Dear Editor,
According to a Dec. 9 article in VTDigger, a local slaughterhouse, Vermont Packinghouse, is under investigation again for cruelty to animals. Allegedly, workers failed to intervene when a truck driver unloading pigs kicked animals in the head and neck and shoved them off the back of the trailer. The pigs suffered heat stroke after an eight-hour journey from a New York farm.
Vermont Packinghouse claims it is taking corrective action to “uphold its commitment to humane animal handling.”
This statement from a slaughterhouse previously shut down for 15 noncompliance violations of federal and state animal welfare laws for improper stunning of pigs and sheep is outrageous. In each instance, employees failed to stun an animal effectively and render it immediately unconscious, as required under the federal Humane Methods of Slaughter Act. The “mis-stunned” animals tried to escape and had to be re-captured and stunned multiple times.
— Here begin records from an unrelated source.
Relaxed structures: amorphous SiO2/HfO2 with an oxide layer of 75% Cs and 25% Rb

Each slab has the added oxide between SiO2 below and HfO2 above. Learned potentials melted, quenched and relaxed it. DFT then relaxed only its middle, for up to 12 steps.

A slab (Cs6Hf24O100Rb2Si24), relaxed in r2SCAN:
156
Lattice="10.5 0 0 0 10.5 0 0 0 30" pbc="T T F"
O 10.183 8.895 5.04
O 0.717 1.18 5.263
O 9.416 6.224 5.311
O 10.373 3.712 5.389
O 7.665 4.291 5.661
Si 0.645 10.102 5.735
O 4.187 0.811 5.758
O 5.076 3.48 5.803
Si 9.2 7.764 5.806
O 2.51 2.918 5.94
O 7.568 8.087 5.86
O 2.205 9.547 5.891
Si 9.216 4.729 5.965
Si 0.905 2.618 6.066
O 4.89 8.663 6.213
Si 3.995 2.358 6.332
Si 6.223 4.49 6.409
O 5.842 6.102 6.37
Si 3.746 9.859 6.432
Si 6.169 7.696 6.669
O 10.27 10.38 7.069
O 9.73 7.758 7.341
O 9.373 4.705 7.595
O 0.59 2.769 7.686
O 6.368 3.982 7.937
O 4.166 2.169 7.952
Si 9.988 9.17 8.082
O 3.679 10.112 8.052
O 6.127 0.39 8.234
O 6.428 7.874 8.292
Si 10.389 3.931 8.608
Si 4.596 0.791 8.714
O 0.977 9.071 8.703
O 8.571 9.499 8.759
Si 7.5 0.167 9.039
O 8.287 1.573 9.021
O 0.946 4.972 9.208
Si 6.121 4.318 9.523
O 5.977 5.89 9.803
Si 6.174 7.486 9.839
O 9.881 3.266 10.008
O 2.112 6.983 10.052
Si 1.409 8.444 10.141
O 4.775 3.718 10.203
O 4.462 0.964 10.285
Si 8.5 2.525 10.307
O 7.332 3.63 10.374
O 4.93 8.342 10.441
O 6.956 10.398 10.523
Si 1.48 5.588 10.605
O 7.452 7.793 10.776
O 2.536 9.305 10.908
O 0.063 8.432 11.049
O 2.516 4.553 11.283
Si 4 4.005 11.604
Si 3.888 8.774 11.63
O 8.591 1.565 11.668
O 0.406 5.963 11.77
Si 4.625 1.131 11.88
Si 7.383 0.457 11.953
O 3.79 2.482 12.287
Si 0.011 7.469 12.426
Si 7.582 7.984 12.387
O 6.137 1.356 12.457
O 4.785 5.061 12.536
O 4.243 10.161 12.476
O 3.791 7.517 12.623
O 8.936 7.288 12.85
O 7.724 9.618 12.797
O 6.323 7.278 13.077
Cs 0.614 0.572 13.435
Si 4.882 6.518 13.391
O 0.879 8.057 13.594
Cs 1.815 5.56 14.919
O 4.62 6.305 14.903
Cs 6.964 9.32 16.571
Cs 6.53 4.555 16.692
Cs 10.384 8.064 16.95
Rb 3.606 8.502 17.129
Rb 3.491 2.782 17.206
Cs 9.996 3.191 17.187
O 8.97 0.44 17.503
O 5.046 0.503 17.543
O 1.796 5.67 17.555
O 8.735 5.77 17.57
O 0.33 9.645 19.345
O 7.034 9.818 19.324
Hf 8.778 0.493 19.416
O 7.094 1.852 19.406
O 3.786 4.555 19.414
O 6.847 4.611 19.416
O 3.715 7.107 19.446
O 3.375 9.788 19.432
Hf 5.301 0.523 19.49
O 0.14 1.772 19.492
O 3.393 1.81 19.512
Hf 2.022 5.871 19.473
Hf 8.602 5.946 19.497
O 0.067 6.814 19.547
O 6.895 7.149 19.456
Hf 1.792 0.424 20.005
Hf 5.309 5.782 20.06
O 9.053 4.231 20.504
O 1.585 4.235 20.606
Hf 7.062 3.134 20.925
Hf 3.58 3.17 20.973
Hf 0.079 8.335 20.962
Hf 3.565 8.472 21.025
Hf 7.077 8.545 20.97
O 8.885 9.558 20.997
Hf 0.032 3.014 21.07
O 5.292 9.604 21.104
O 5.295 1.867 21.313
O 5.32 4.35 21.443
O 1.904 7.051 21.379
O 8.746 7.072 21.416
O 1.829 1.843 21.539
O 8.767 1.858 21.461
O 5.296 7.118 21.541
O 1.789 9.588 21.462
O 0.066 2.992 23.13
O 3.56 2.99 23.128
O 7.059 2.987 23.128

Vermont Packinghouse, local meat farms, and butcher shops use the word “humane” liberally to advertise their services and products. But labels do not always tell the truth.
“Food” animals, even locally raised ones, suffer all manner of cruelties from birth to death: Newborn dairy calves shiver alone in outdoor huts; pigs in double-decker trucks endure long-distance transport in extreme temperatures; terrified animals wait hours or days in slaughterhouse holding pens for their turn to die, etc. “Stunning” requires violence either by captive bolt, blow to the skull, or electrocution, and, as we know from Vermont Packinghouse’s prior offenses, it is easily botched.
Merriam-Webster defines “humane” as “marked by compassion, sympathy, or consideration.”Sympathy requires an ability to put oneself into the shoes of another. Killing animals for food is not a humane endeavor in which animals are treated with compassion. Vermont Packinghouse and local meat purveyors should lose the “humanely-produced” label and just call it meat.